Today, Tomsk State University is one of the leading national research institutions, a center of science, education and culture. More than 17,000 students study here in one of the school’s 23 departments and educational institutes. The teaching staff includes more than 500 doctors of sciences (equivalent German habilitation) and 1000 PhDs. Graduates of the university work in Russia and internationally, multiplying the fame of alma mater.

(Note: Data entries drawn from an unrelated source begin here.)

O 3.5 8.56 1.645
O 0.026 12.125 1.645
O 6.067 10.01 1.843
In 10.726 0.462 1.928
O 4.697 1.115 1.957
O 12.091 2.086 2.011
O 11.501 5.236 2.039
In 6.765 1.105 2.191
In 1.243 1.348 2.157
O 8.932 1.725 2.27
O 8.313 5.185 2.391
O 4.732 4.943 2.556
In 5.293 8.291 2.636
O 2.367 2.988 2.693
O 2.001 5.842 2.651
Zn 7.666 10.487 2.852
In 8.341 7.214 3.041
In 11.503 7.856 3.016
Ga 2.979 11.176 2.987
In 1.995 7.929 3.092
In 4.376 2.761 3.321
O 6.441 2.71 3.527
O 7.194 12.296 3.545
In 8.383 3.328 3.578
O 1.693 9.995 3.561
In 12.699 11.258 3.56
O 1.923 12.69 3.637
O 11.287 9.742 3.765
O 10.901 12.61 3.844
Zn 1.684 4.35 3.941
Ga 11.286 4.907 3.882
O 6.355 6.969 4.026
O 10.26 6.531 4.186
O 8.133 9.006 4.227
O 4.341 10.899 4.159
O 10.242 3.535 4.331
O 3.788 7.848 4.326
Zn 8.849 0.127 4.441
O 0.348 7.572 4.501
In 4.586 5.849 4.564
Zn 5.563 12.35 4.645
O 3.48 4.16 4.874
O 0.063 4.679 4.886
O 4.255 1.292 5.011
Zn 9.751 9.845 5.044
Ga 2.635 0.397 5.29
O 8.418 1.807 5.331
Zn 12.64 9.184 5.581
In 3.531 9.611 5.636
O 0.03 11.278 5.737
O 9.37 11.574 5.829
Zn 11.188 12.318 5.808
In 6.688 7.871 5.88
Zn 10.106 2.5 6.012
Zn 0.481 6.266 5.986
Zn 10.081 7.046 6.042
O 1.769 1.756 6.138
Zn 3.443 2.834 6.255
O 10.829 8.85 6.356
O 6.304 12.442 6.441
O 3.05 11.772 6.477
O 5.192 6.267 6.597
O 1.699 9.18 6.562
O 5.339 9.198 6.642
O 8.252 6.861 6.798
O 11.31 1.171 6.887
In 6.997 1.631 6.917
Zn 0.182 2.186 6.968
O 6.667 3.638 7.004
O 9.89 4.034 7.138
O 11.59 6.431 7.213
Zn 1.314 11.048 7.191
Zn 7.991 11.629 7.179
Zn 8.199 4.828 7.255
O 1.829 6.269 7.436
Zn 4.642 12.25 7.499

The university’s main building not only houses spacious halls, but also numerous museums, the University Grove, the Scientific Library of National Importance (home of more than 4 million documents) and the beautiful and unique Siberian Botanical Garden. The territory of the Garden together with the Park of Preservation and greenhouse complex is 10 hectares, or about 25 acres. The doors of the Botanical Garden are open all year round for visitors, and visitors can participate in guided tours.

ASU - TSU Partnership

RUSTEC invites ASU faculties and students to participate in joint projects with TSU in the framework of the General Collaboration Agreement. In particular, both institutions agree:

  • To identify opportunities for the exchange of faculty and research staff;
  • To exchange and educate academic personnel through sabbaticals, short stays, seminars, courses, workshops, etc;
  • To jointly develop research programs and projects;
  • To jointly develop undergraduate and graduate programs;
  • To exchange information in the fields of interest to both institutions;
  • To explore opportunities for student exchange, studies and research;
  • To explore opportunities to send or receive visiting students for a semester or year
  • To jointly carry out professional and academic events;
  • To mutually lend advice, technical support and services;
  • To identify other areas of possible interest and collaboration.